A property can have two different valuations, Market Valuation and Bank Valuation.
Market value provides an indication of what a property may sell for on the market, while bank property valuation is done by the lender to help determine their risk.
The bank property valuation is usually more conservative and doesn’t reflect the market value of the property. The bank property valuation is designed to protect banks from the risk of you defaulting on the loan. A bank property valuation is an internal business tool that estimates what a lender can expect to recoup if they ever need to repossess the property and sell it. (They also factor in agent commissions and legal costs.) Thus, bank property valuation calculates differently from market value.
The bank valuation is the amount of money the bank thinks it could reasonably recoup quickly, should they need to repossess and sell the property. Although bank valuation isn’t an accurate reflection of the true property value, it is a major determining factor in whether you qualify for a loan or not. Some banks will charge you for bank property valuation, and others will offer it free when you apply for a mortgage.

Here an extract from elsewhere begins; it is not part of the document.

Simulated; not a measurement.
{"formula": "SrCa3V4O12", "space_group": "Pm", "property": "refractive index and optical absorption", "method": {"name": "r²SCAN+U by independent particles, moved to HSE06's gap, without excitons, local fields, phonons or spin–orbit coupling", "program": "dft", "known_error": "We have no test on magnets, and in our tests on 54 other crystals with direct gaps over 1.2 eV, it missed the refractive index measured below the gap by 3% on average."}, "notes": ["HSE06 can hold up moments and open a false gap in a compound that is really a metal, as many with one d electron or a mixed valence are.", "The onsets share the error of HSE06's gap. In our tests on seven magnetic oxides of Ti or V, HSE06's gap was 0.9 to 2.2 eV wider than the measured one.", "Coordinates of k are in the reciprocal axes of the conventional cell.", "The remaining notes are on the crystal's structure and ground state.", "r²SCAN+U can choose the wrong magnetic order, or give one to a crystal that really has none.", "A U can give moments to a compound with one d electron that really has none, as it does the metal SrVO₃, and VO₂, whose ions really pair."], "caution": "Some of these results are doubtful; see the notes after them.", "values": {"refractive_index_at_long_wavelengths": 2.51, "electronic_permittivity": 6.3, "refractive_index_at_589_nm": 2.86, "refractive_index_at_589_nm_by_polarisation": {"along b": 2.48, "at 16° from c": 2.98, "at 16° from a": 3.09}, "birefringence_at_long_wavelengths": 0.269, "birefringence_at_589_nm": 0.609, "abbe_number": null, "onset_of_direct_absorption_at_1_per_μm_eV": 1.9, "onset_above_band_gap_eV": 0.23, "onset_of_direct_absorption_at_10_per_μm_eV": 2.6, "direct_absorption_at_589_nm_per_μm": 6.7, "efficiency_of_an_ideal_solar_cell_0.5_μm_thick_by_direct_absorption_percent": 21.6}, "structure": {"cell": {"a": 5.313, "b": 7.741, "c": 5.336, "beta": 90.1}, "sites": [["Sr", "1a", 0.0023, 0, -0.0004], ["Ca", "1a", 0.491, 0, 0.5027], ["Ca", "1b", 0.0506, 0.5, 0.0054], ["Ca", "1b", 0.5456, 0.5, 0.5043], ["V", "2c", 0.0192, 0.2525, 0.5052], ["V", "2c", 0.5206, 0.2531, 0.0031], ["O", "1a", 0.042, 0, 0.463], ["O", "1a", 0.5144, 0, 0.0616], ["O", "1b", 0.518, 0.5, 0.9422], ["O", "1b", 0.9982, 0.5, 0.562], ["O", "2c", 0.2447, 0.2346, 0.7909], ["O", "2c", 0.294, 0.2843, 0.2927], ["O", "2c", 0.738, 0.2193, 0.7022], ["O", "2c", 0.7968, 0.2789, 0.2058]], "relaxed_in": "r²SCAN+U (U = 1 eV on V)", "starting_structure": "a calculated one from the Materials Project"}, "ground_state": {"method": "r²SCAN+U", "program": "dft", "energy_above_hull_meV_per_atom": 20, "magnetic_order": "antiferromagnetic"}, "notes_on_the_results": {"notes": ["Every transition is moved up by 1.27 eV, which makes the least direct gap 1.71 eV, as in HSE06. The band gap in HSE06 is 1.68 eV, and without phonons nothing is absorbed between the two.", "The transition across r²SCAN+U's least direct gap, at the zone-boundary point k = (0, 0.5, 0), is forbidden or nearly so: its Kane energy 2|p|²/m is under 0.01 eV. The first transition at that point whose mean Kane energy is 1 eV or more lies 2.67 eV higher.", "The polarisations' onsets lie close together: their spread, from where one reaches 1 per μm to where all do, is 0.03 eV.", "Up to 9 eV, the mean ε₂, smoothed, has peaks of 8.7 at 2.8 eV, 3.0 at 3.6 eV, 6.9 at 4.8 eV and 5.8 at 5.7 eV.", "Light of 589 nm lies above the direct gap, so the index there is the real part of a complex one, which we haven't tested and which can change fast with the wavelength. The mean index rises by 0.3043 from 656 to 486 nm, for an Abbe number of 6.1, which doesn't count, since the crystal absorbs at or near those wavelengths.", "Sunlight (AM1.5G) offers 23.2 mA/cm² above the band gap of 1.68 eV, of which a film 500 nm thick on a mirror, with no reflection at its front, absorbs 17.1. With only the radiative loss of a perfect absorber with that gap, a film's efficiency would be 21.6%. That is as uncertain as the absorption near the edge.", "The shift exceeds the gap that it corrects, so the strength of the absorption near the edge is uncertain. Where that absorption is strong, the index is uncertain too, even at long wavelengths. In a magnet one shift for all transitions is crude, and those within an ion's own shell, which colour many such crystals, are missing."]}, "run_times": {"this_property": ["HSE06 single point with band energies (20 atoms, 32 k-points, bands at 1 k-point, spin-polarised): 3.9 min on 16 vCPUs (Intel Xeon).", "r²SCAN+U single point with independent-particle optics, 2 runs (20 atoms, 192 k-points, spin-polarised): 2.8 min (1 k-point for the optics, 63 empty bands) and 39 min (92 empty bands) on 16 vCPUs (AMD EPYC).", "Together these used 12 vCPU-hours."]}}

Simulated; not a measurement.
{"material": "amorphous La₆₁Al₂₉Ba₁₀ oxide", "nominal_atomic_percent": {"Al": 11.84, "Ba": 4.08, "La": 24.9, "O": 59.18}, "how_its_cells_were_made": "The learned potential PET-MAD-S 1.6 cooled 6 melts of about 99 atoms (starting temperature 3600 to 4400 K) at 80 to 97 K/ps, with its pressure corrected to DFT's, to 45% of their starting temperature, and then to 300 K in a few ps. VASP, in r²SCAN+rVV10 without spin, then relaxed each glass's atoms and volume at 0 K. Springs kept the hot anions from pairing. So fast a quench leaves more disorder than a real glass has, and the composition may really crystallise or unmix.", "cell": "Number 6 of 6. One cell's values scatter about the glass's.", "atoms_in_the_cell": {"Al": 11, "Ba": 4, "La": 25, "O": 58}, "structure": {"method": "A learned potential's quench, last relaxed in r²SCAN+rVV10 by our DFT code.", "cubic_cell_side_angstrom": 11.546, "positions_angstrom": {"Al": [[8.63, 2.11, 6.96], [0.98, 8.48, 2.35], [1.48, 5.04, 6.55], [6.9, 7.31, 5.47], [10.34, 3.97, 5.16], [5.94, 9.48, 10.45], [2.7, 4.16, 1.42], [4.95, 1.21, 2.73], [2.21, 7.44, 8.81], [2.74, 11.21, 6.0], [10.8, 0.58, 10.52]], "Ba": [[9.95, 9.87, 1.0], [0.12, 1.74, 7.6], [9.61, 7.99, 4.12], [0.5, 5.37, 3.01]], "La": [[5.34, 5.83, 8.3], [8.1, 5.53, 2.13], [4.05, 6.5, 4.22], [6.61, 3.63, 5.01], [1.32, 8.51, 6.1], [4.39, 0.57, 11.22], [4.73, 2.21, 7.99], [5.78, 3.72, 11.43], [1.16, 1.41, 1.27], [9.62, 9.33, 7.87], [9.61, 3.53, 10.66], [1.65, 10.5, 9.36], [8.36, 1.42, 1.95], [7.69, 0.34, 9.35], [4.02, 7.31, 0.5], [11.02, 0.22, 4.37], [7.34, 11.37, 5.2], [3.21, 10.1, 3.06], [6.61, 9.36, 2.37], [2.04, 3.8, 9.9], [2.65, 2.74, 4.79], [9.44, 5.57, 7.84], [0.01, 6.64, 10.9], [7.84, 7.14, 10.76], [5.12, 9.56, 7.33]], "O": [[5.09, 4.13, 6.61], [5.38, 7.33, 6.38], [5.04, 9.66, 0.4], [2.28, 8.69, 1.2], [11.24, 4.85, 9.4], [7.5, 10.27, 7.5], [11.22, 7.57, 1.68], [11.29, 5.21, 6.13], [4.18, 0.34, 6.66], [3.56, 5.52, 2.08], [0.49, 10.08, 2.92], [8.38, 7.09, 6.4], [7.49, 5.24, 9.23], [3.41, 0.61, 1.93], [9.46, 0.73, 6.22], [0.07, 2.15, 10.57], [4.63, 8.18, 2.81], [8.94, 3.66, 6.2], [8.2, 7.84, 1.71], [9.21, 0.84, 11.21], [4.77, 2.59, 3.8], [5.71, 7.9, 9.71], [3.28, 9.61, 5.46], [6.17, 5.93, 0.53], [3.45, 3.04, 0.31], [4.39, 4.14, 9.46], [9.68, 4.82, 3.76], [10.75, 9.31, 5.86], [10.65, 11.18, 9.05], [5.45, 11.24, 3.51], [1.39, 10.9, 7.08], [2.0, 3.54, 7.34], [9.55, 5.66, 0.15], [9.61, 7.46, 9.28], [7.98, 3.51, 0.92], [2.58, 6.46, 10.18], [6.05, 1.85, 9.97], [2.08, 6.5, 7.32], [7.66, 1.85, 4.05], [8.7, 10.75, 3.18], [7.66, 9.72, 10.77], [0.42, 11.13, 11.39], [1.64, 7.73, 3.85], [7.09, 8.88, 4.69], [2.0, 0.45, 4.62], [6.91, 1.74, 6.91], [2.81, 1.16, 9.59], [0.69, 8.31, 9.02], [6.62, 6.01, 4.25], [10.74, 1.26, 2.32], [1.28, 4.74, 0.49], [11.48, 2.64, 5.04], [5.94, 1.48, 1.29], [3.2, 8.83, 8.41], [9.17, 2.32, 8.62], [2.3, 5.05, 4.98], [5.4, 10.78, 9.41], [1.92, 3.19, 2.67]]}}, "density": {"method": "The volume that VASP's r²SCAN+rVV10 gave after the learned potential's quench.", "known_error": "It was 4% from the measured density (root mean square) in 45 oxide glasses and dense films.", "g_per_cm3": 5.66}, "thermal_conductivity": {"method": "Calculated by the harmonic theory of Allen and Feldman, in r²SCAN+rVV10 without spin, by our plane-wave PAW DFT code. That relaxed the cell's atoms again at its volume, to 0.003 eV/Å, and found its force constants by perturbation theory, at 500 eV and Γ. They were interpolated to 4×4×4 wavevectors, with the long-ranged forces of the Born charges. A mode's diffusivity sums its couplings to the others by the heat flux, and we gave that sum's delta function a Gaussian's standard deviation of 0.9 meV, which is four spacings of the lower half of the modes. The modes have Bose–Einstein statistics, and the structure is frozen at every temperature. Anharmonicity, the long free paths of sound waves, any electrons' heat and a film's interfaces are left out.", "known_error": "It usually reads low, and it failed its check on films. For about 55 bulk oxide glasses at room temperature, it gave a median 0.8 of the measured value, and 0.65 to 1.1 for eight in ten. About a quarter of those were measured as diffusivities, which we multiplied by our own heat capacities. For 19 oxide and nitride films the median was 0.8 too, but that range was 0.5 to 1.6, and it predicted the changes between one laboratory's films no better than assuming none. In–Zn and In–Ga–Zn oxides read 0.45 to 0.75, and no oxide of Hf or Zr could be checked. Other temperatures are nearly unchecked, and the cold values can be much lower still, as Si₃N₄'s was at 100 K.", "cautions": ["Some of these results are doubtful; see the notes after them."], "at_300_k_w_per_m_k": 0.749, "along_x_y_and_z_at_300_k_w_per_m_k": [0.736, 0.759, 0.752], "by_temperature_w_per_m_k": {"100 K": 0.442, "150 K": 0.571, "200 K": 0.656, "250 K": 0.711, "300 K": 0.749, "400 K": 0.793, "500 K": 0.817, "600 K": 0.831}, "notes_on_the_results": {"cautions": ["In this cell, some interpolated modes away from Γ are imaginary, and are left out.", "In this cell, halving or doubling the Gaussian changes the value at 100 K by 14%."]}}, "dielectric_response": {"method": "Perturbation theory in r²SCAN+rVV10 by our DFT code, on a shifted 2×2×2 mesh, with the ions' part from the harmonic modes at Γ. One soft mode can dominate that part in a cell.", "known_error": "These weren't themselves checked against measurements. In 356 oxide cells both constants were a median 2% above those of a method in VASP, whose static constant erred by about 25% against measured oxides. That one was 1.6 to 1.8 times too high for five of nine films with much La or Zr, and only 0.4 to 0.6 of the four highest measured constants, those of Nb₂O₅, SrTa₂O₆, LaLuO₃ and a bismuth borate.", "electronic_dielectric_constant": 3.91, "static_dielectric_constant": 25.2, "mean_born_charges_e": {"Al": 2.55, "Ba": 2.72, "La": 4.05, "O": -2.42}}, "run_times": ["r²SCAN+rVV10 relaxation, perturbation theory with a field and Allen–Feldman sums in our DFT code (98 atoms): 591 s on 16 vCPUs (AMD EPYC)."]}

If you default on your mortgage, the bank needs to sell the property and incur all the costs involved in the sale. If you encounter financial hardship and you default on your mortgage payments, you will be best to try and sell the property yourself for “market value”, before the bank steps in and sells it for whatever they can.
On the other hand, the market value is an estimation of a property's value on the real estate market, and normally higher than the bank valuation. The market value takes into account the local infrastructure, location, buyer demographics, comparability and desirability of the property and recent sales, all of which the bank property valuation doesn’t factor in.
The bank property valuation is simply cold hard numbers, and you can request a second valuation by another valuer if you are not happy. It is possible to dispute the bank valuation, but it's very hard and you need to have solid evidence to prove your point. You should also consider that this is not often successful.
Even when you have a pre-approved loan, you should remember that if there is a substantial discrepancy between what you have agreed to pay for a property, and what the bank values it at, that you may run into some difficulties.
If you cannot meet the lenders required loan to value ratio (LVR), you may not get the final approval for the loan, and can try a number of avenues in this instance. When buying a property, make sure you have done your research completely. There are numbers of good websites like realestate.com.au, Domain (domain.com.au), Onthehouse (onthehouse.com.au) and Homely (homely.com.au) that can give you a good indication of market value.
You should remember that proper research will reduce the likelihood of agreeing to pay substantially more than the bank property valuation, and in turn having issues with the final loan approval.